Some form of the method approved by Wigmore would have been appropriate here.

[17]        The appellant’s position was that all the expenses claimed by the partnership should be allowed.

[18]        In line with Chrabalowski v Canada, I will only analyse those expenses that the appellant testified on and where some credible evidence was offered.

Purchases

[19]        In light of the concession made by the respondent at trial, the partnership was entitled to deduct $591 in 2003 and $8,871 in 2004. The partnership had claimed as purchases the amounts of $19,458 and $23,135 in 2003 and 2004 respectively.

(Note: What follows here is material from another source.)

PBEsol0 run on rhombohedral NaIn4I5 (R-3m, no. 166) finished: atomic volume = 39.0 Å³/atom
OFR2 run on orthorhombic BaIr (Pnma, no. 62) finished: atomic volume = 29.7 Å³/atom
r2SCAN meta-GGA run on Ba2BiPO2Te3 (Cm) finished: atomic volume = 29.2 Å³/atom
MACE-MPA-0 (machine-learned potential) run on orthorhombic IrSbTe (Pmn21, no. 31) finished: atomic volume = 23.5 Å³/atom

[20]        The respondent stated that most of the expenses for the partnership to perform its work were covered by Alpine Roofing. That said, the respondent allowed an amount of $8,871 in 2004.

[21]        The appellant testified that Alpine Roofing did not cover all the expenses He stated that the partnership paid $45 per day for nails, which would amount to approximately $9,000 a year.[3]

[22]        The amount of $8,871 conceded by the respondent in 2004 is close to the $9,000 figure advanced by the appellant for the purchase of nails for 2004. I will therefore, not modify these expenses for 2004 since what was allowed by the CRA is reasonable.

[23]        Applying the same reasoning to the 2003 taxation year, the CRA should have allowed an amount of $4,435.50[4] for the purchase of nails, taking into account that the activities of the partnership started in September 2003.

Automobile expenses

[24]        The partnership claimed as automobile expenses the amounts of $2,232 for four months in 2003 and $3,572 in 2004 for approximately eight months. The CRA allowed the amounts of $521 in 2003 and $2,500 in 2004 as automobile expenses.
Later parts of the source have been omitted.